Spit Jacks and Bottle Jacks
The low-tech and most common method for roasting meat was to hang the haunches and poultry from metal hooks over the flames. (see image below left) The cook or assistant cook manually turned and moved the meat to the desired temperature zones as needed. More commonly, however, young servant boys or girls would be tasked to stand by the fire and manually turn the hand crank for hours on end. The much busier and more important cook and assistant cook oversaw the process, leaving the physical work to the child.

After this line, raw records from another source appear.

s each on 8 vCPUs (AMD EPYC).", "RPBE single point of a molecule in our DFT code, with a search for lower electronic states, 2 runs (3 to 6 atoms): 6 to 10 s each on 8 vCPUs (AMD EPYC).", "HSE06-D3(BJ) single point of a molecule in our DFT code, with a search for lower electronic states, 2 runs (3 to 6 atoms): 12 to 17 s each on 8 vCPUs (AMD EPYC).", "ωB97M-V single point of a molecule in our DFT code, with a search for lower electronic states, 2 runs (3 to 6 atoms): 32 to 48 s each on 8 vCPUs (AMD EPYC).", "rev-vdW-DF2 single point in our DFT code, with a search for lower electronic states (75 atoms): 37 s on 16 vCPUs (AMD EPYC).", "RPBE single point in our DFT code, with a search for lower electronic states (75 atoms): 41 s on 16 vCPUs (AMD EPYC).", "HSE06-D3(BJ) single point in our DFT code, with a search for lower electronic states (75 atoms): 17 s on one H100.", "ωB97M-V single point in our DFT code, with a search for lower electronic states (75 atoms): 51 s on one H100.", "rev-vdW-DF2 single points on 4 structures in our DFT code, with a search for lower electronic states (78 atoms): 136 s on 16 vCPUs (AMD EPYC).", "RPBE single points on 4 structures in our DFT code, with a search for lower electronic states (78 atoms): 103 s on 16 vCPUs (AMD EPYC).", "HSE06-D3(BJ) single points on 4 structures in our DFT code, with a search for lower electronic states (78 atoms): 64 s on one H100.", "ωB97M-V single points on 4 structures in our DFT code, with a search for lower electronic states (78 atoms): 193 s on one H100.", "r²SCAN+rVV10 force constants by finite differences in our DFT code, 5 runs (72 to 78 atoms): 189 to 492 s each on 16 vCPUs (AMD EPYC).", "r²SCAN+rVV10 force constants by finite differences in our DFT code, 2 runs (3 to 6 atoms): 34 to 105 s each on 8 vCPUs (AMD EPYC).", "single points of a molecule or a capped cluster in HSE06-D3(BJ), ωB97M-V, r²SCAN+rVV10, in a triple-zeta basis, in our DFT code, 7 runs (3 to 20 atoms): 4 to 16 s each on 8 vCPUs (AMD EPYC).", "CCSD(T) of a molecule or a capped cluster in a triple-zeta basis, with MP2 in a quadruple-zeta one, in our DFT code, 4 runs (17 to 20 atoms): 46 to 93 s each on 16 vCPUs (AMD EPYC).", "CCSD(T) of a molecule or a capped cluster in a triple-zeta basis, with MP2 in a quadruple-zeta one, in our DFT code, 3 runs (3 to 14 atoms): 4 to 37 s each on 8 vCPUs (AMD EPYC)."]}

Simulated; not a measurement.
{"formula": "LiCdPO4", "space_group": "Pna2_1", "property": "spin–orbit splittings at the band edges", "method": {"name": "r²SCAN with spin–orbit coupling", "program": "dft", "known_error": "In our tests on 11 semiconductors with no atom heavier than tellurium, r²SCAN's split-off energies were typically 5% under the measured ones (in Carrier and Wei, arXiv:cond-mat/0403409), while its gaps are usually too narrow, and its spin splittings have had only one test against measurement (Sakano et al., arXiv:1205.3005)."}, "notes": ["The bands, and so the gap, were made self-consistent with spin–orbit coupling, with no atom moved.", "Coordinates of k are in the reciprocal axes of the conventional cell.", "The remaining notes are on the crystal's structure and ground state.", "The gap in r²SCAN is typically 20 to 30% too narrow, by our tests."], "values": {"r²SCAN_gap_without_the_coupling_eV": 4.07, "r²SCAN_gap_with_the_coupling_eV": 4.07, "valence_top_at": "zone-boundary point k = (0, 0.5, 0.5)", "conduction_bottom_at": "Γ", "valence_spin_splitting_meV": 0, "conduction_spin_splitting_meV": 0, "conduction_spin_splitting_coefficient_α_eV_Å": "under 0.05"}, "structure": {"cell": {"a": 10.711, "b": 4.8, "c": 6.305}, "sites": [["Li", "4a", 0.0066, 0.0278, 0], ["Cd", "4a", 0.2166, 0.5489, 0.2638], ["P", "4a", 0.0874, 0.6082, 0.7682], ["O", "4a", 0.0462, 0.2706, 0.2658], ["O", "4a", 0.0917, 0.291, 0.7742], ["O", "4a", 0.1541, 0.7445, 0.9621], ["O", "4a", 0.1542, 0.7349, 0.5707]], "relaxed_in": "r²SCAN", "starting_structure": "a measured one from the Crystallography Open Database"}, "ground_state": {"method": "r²SCAN", "program": "dft", "energy_above_hull_meV_per_atom": 0, "magnetic_order": "none"}, "notes_on_the_results": {"notes": ["Without the coupling, neither edge is a threefold level that lies clear of the other bands, so no split-off energy is given.", "Spins at the valence edge: the band's two branches lie within 1 meV of each other. At the zone-boundary point k = (0, 0.5, 0.5) the level is fourfold, or nearly, so no one linear coefficient describes it.", "Spins at the conduction edge: the band's two branches lie within 1 meV of each other. Near Γ they have no splitting that is linear in k, or one with a coefficient under 0.05 eV Å."]}, "run_times": {"this_property": ["r²SCAN+SOC single point with band energies (28 atoms, 36 k-points, with a search for the band edges over many further k-points): 1.8 min on 16 vCPUs (AMD EPYC)."]}}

0.18], ["Te", -1.77, 3.06, 0.19], ["Te", 1.76, -3.07, 0.19], ["Te", 0.0, 0.0, 3.74], ["Te", -1.77, -1.02, -3.32], ["Te", 0.0, 2.05, -3.32], ["Te", 1.78, -1.02, -3.32], ["Mo", -3.55, 2.05, 1.97], ["Mo", 0.0, -4.1, 1.98], ["Mo", 3.56, 2.05, 1.97]]}}}, "notes": {"on all the methods": ["Charges from +1 to −1 were calculated, in a supercell of 54 atoms whose images lie 10.6 Å apart. There, at one mean-value k-point, away from Γ, VASP relaxed 19 defect structures with PBEsol, and then, with r²SCAN+rVV10, the best at each charge that the defect held. A relaxation stops, often at its first step in the second functional, once it is predicted to gain under 4 meV more in the first or 8 meV in the second, and that gain is counted. One that runs out of steps may have up to 50 meV left. The size correction (after Kumagai and Oba) uses a static permittivity of 9 to 20 by axis. Of the structures in PBEsol, 8 began from random distortions, at charges of 0 and −1. Where PBEsol left other forms near the best there, the lowest few were relaxed in r²SCAN+rVV10 too. That stage found no clearly lower state that is counted.", "Each layer's mean position in its plane was held, since in a supercell one defect can make whole layers slide, as it couldn't in a large crystal. Spin–orbit coupling is left out, and could move a level in the 6p shell of Bi by half an eV or more, though hardly one in its 6s shell.", "Only the nearest neighbours are listed, so longer bonds may be left out.", "Every value leaves out spin–orbit coupling, which in r²SCAN+rVV10 hardly changes the host's gap.", "The host was relaxed with its symmetry kept. On a coarser k-mesh that both codes took, VASP's gap with the supercell's PAW files differs from our DFT code's in HSE06 by −0.004 eV (−0.3%), and in DD-RSH-CAM by +0.008 eV (+0.7%).", "DD-RSH-CAM's share of exact exchange comes from the electronic permittivity in r²SCAN, and wasn't made self-consistent. Fitted to the screening in the random-phase approximation on r²SCAN's bands, its inverse range is 1.32 Å⁻¹.", "The search can still miss a lower structure. In 91 settled defects of a random sample, twelve further random starting structures at each charge that they held lowered the least energy at some Fermi level by over 0.1 eV in 11, in r²SCAN's first supercell. The median of those falls was 0.4 eV (17% of the gap), and the largest 1.9 eV. One of them proved to be only scatter in the size correction, and at least one more didn't hold in the larger supercell. Counting unstable charges too, 27 of 424 states fell by over 0.1 eV. This record's values include no such further search.", "To scale any error here, 0.1 eV is 8.4% of this crystal's gap in HSE06. The tests and other runs of ours that the methods' notes cite mostly used earlier builds of the programs."], "on r²SCAN+rVV10": ["Aligned by the mean electrostatic potential, HSE06's valence-band top lies 0.25 eV below r²SCAN+rVV10's, and its conduction-band bottom 0.08 eV above r²SCAN+rVV10's, whose gap is 0.86 eV with the supercell's settings. Unless it is said below, a deep level stays put while those edges move, so its depth changes by that edge's shift.", "With r²SCAN+rVV10, VASP also relaxed the states that are stable or nearly so in a larger supercell, of 114 atoms whose images lie 15.4 Å apart, and corrected them likewise. That changed their energies by +0.05 eV at 0 and −0.02 eV at −1. In that cell they and the perfect crystal were last relaxed with four k-points in place of one, which by itself changed their energies by up to 0.01 eV, except that a state with a trapped or a widely spread carrier kept one, and takes that change from a state without it. The results include those changes, while the structures are the first cell's. Any other charge takes the change of the nearest one that was repeated. Counting from the valence-band top, the first cell alone gave (0/−1) at 0.11 eV.", "The level (0/−1) is shallow: no deeper state of its hole was found by a search that began in PBEsol, and a hydrogen-like model with a calculated band mass of 1.3 free-electron masses binds it by roughly 0.076 eV.", "At a charge of −1, it has 3 Mo at 2.86 Å, where Te had 3 Mo at 2.72 Å.", "These further numbers aren't settled. A state at a charge of +1 isn't counted, since some of the charge is in a band. If it is counted, then by r²SCAN+rVV10's own states, at +1, 0 and −1, (+1/−1) lies 0.12 eV above the valence-band top. A carrier in a wide orbital is counted from its band edge there, and moves with it from r²SCAN to HSE06. The energy of so spread a hole depends on the cell. At its one k-point, the perfect crystal's highest filled level lies 0.13 eV below the valence-band top.", "The chemical potentials rest on energies at 0 K in r²SCAN+rVV10, by our DFT code, of the elements, the host and any competing phases, each relaxed within its symmetry and searched for lower magnetic states in small cells. Those phases were picked from lists of known and predicted crystals by earlier calculations and learned potentials' estimates, so one may have been missed. Unmeasured cells that seem to be only the host with a little of the guest weren't counted."], "on HSE06": ["Our DFT code then relaxed the perfect cell and two of the defect's structures in HSE06, on the same lattice but without dispersion forces. The perfect cell's atoms moved by up to 0.02 Å, which gained 0.13 eV, and the defect's structures were given the same moves beforehand. The valence-band top is the perfect cell's highest level, moved by HSE06's step from its k-point to the true top. The gap of 1.21 eV is HSE06's by our DFT code on r²SCAN's structure, plus the 0.02 eV by which relaxing widened it at the cell's k-point.", "A carrier is widely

The most infamous type of early method was the turnspit dog (see drawing below right). A wall-mounted circular cage secured a small dog (usually a terrier mutt) who would run akin to a hamster in a wheel, providing the power source turning the roasting spit. The poor animal would run as long as was required to fully roast the meat. This was a pre-industrial device considered an improvement over exhausting a young child. Thankfully, both methods were obsolete by the end of the 18th century.
Far superior was the invention of devices known broadly as roasting jacks. These devices turned the meat in some sort of automated fashion and were not only fabulous time and labor savers, but also evenly cooked the meat. There were a variety of roasting jack types: hand crank, clockwork jack, bottle jack, spit-jack. Some of these were quite simple, while others were huge and complex.
The clockwork spit-jack (four examples below) was a vast improvement in technology. A weight attached to a string worked by gravity and needed to be re-wound periodically using a hand-crank. By far the most common automated jack, there were dozens of makers with a wide variety of styles.
A far better option was the bottle jack (example below left) which derived its name from the shape: the mechanism is housed inside a brass cylinder shaped like a bottle. It was an improvement over the clockwork jack-spit because it was spring driven, wound by a key, and ran for a longer length of time before needing to be re-wound.
The meat swung in a gentle clockwise and counterclockwise rotation, and if used in conjunction with a half-barrel, metal reflecting-oven or screen (example below right) facing the fire, an even heat radiating from several sides resulted in better roasting in a shorter amount of time. The latter meant it was also an efficient use of fuel.
The larger the fire area, the more roasting racks and spits there would be. In the image below from a historic house in Bristol, the spit-jack is the brass object mounted in the upper right corner of the fireplace mantle, the dangling weight pulley turning the meat in the metal rack inside the fireplace and over the flames (if there were flames). Off to the right is a bottle jack mounted on a black metal half-barrel screen.
In these days of astronomical energy prices we could maybe do with bringing back real fires with these kitchen utensils? Alas I think I’d probably starve as I’m not fond of cooking at the best of times. 🙂
What inventions! Glad some of those methods are gone!
I love all of your work. If we were taught as children about daily life in the past, history
lessons would have been meaningful. Instead, all I recall is learning the dates of wars!